Mazda has gone against all odds with their latest CX-90 SUV which will give the competition a serious fight for the crown of the best-midsized SUV in the market.
Although it’s longer and wider than the two-row CX-60, the CX-90 looks very similar, at least from the A-pillars forward. The nose is long, with the front wheels pushed far ahead of the cowl. This of course is to make room for the longitudinally mounted engines. The front is a bit blunt, again, possibly as a result of adapting Mazda’s design language to a much different front-end layout.
Mazda’s new platform allows for more interior room, but from a design perspective, it gives the car a wider stance. Thanks to a body covered in curves, it doesn’t look as big or ostentatious. Mazda even went as far as developing an all-new Takuminuri color specifically for this car. It’s the fourth color to be introduced under the brand’s premium paint banner, called Artisan Red.
While Mazda has been pushing upmarket for a while, the CX-90 clearly sets its targets higher than the CX-9 ever did because of its new platform. It introduces Mazda’s new longitudinal-engine architecture, which the company simply calls “Large Platform,” to the U.S. market. This platform supports a new range of electrified powertrains, including a turbocharged 3.3-liter inline-six with 340 horsepower and 369 pound-feet of torque that also includes a 48-volt hybrid system. There’s also a plug-in-hybrid setup that produces 323 horsepower and 369 pound-feet of torque with a 2.5-liter inline-four gasoline engine and a 17.8-kWh battery pack.

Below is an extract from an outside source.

[HISS] N on O's site in amorphous InGaZnO4 of low density (5.24 g/cm³), at an O site originally bonded to Ga at 1.82 Å, Zn at 1.90 Å, In at 2.11 Å, Fermi level at the conduction band minimum, against ½N2 and ½O2 (remark: a learned potential made the glass; not checked against measurements, and a related check on crystals missed; a single hole may be bound too weakly; one site in one model): formation energy (charge 0) = 4.73 eV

While the powertrain seeks a connection with enthusiasts, Mazda hopes the CX-90’s posh interior will connect with passengers. A 12.3-inch center infotainment screen sits atop the dash, complemented with an array of tactile controls for operating common-use features like seats and climate control. Another digital display is available for the driver, and depending on the options chosen, features like third-row air conditioning and USB-C charging ports are available. A full list of options will be available later.
Regardless of the engine, two things always remain the same. AWD is standard (RWD-based), and power reaches the ground through a new eight-speed automatic transmission that ditches the old-school torque converter.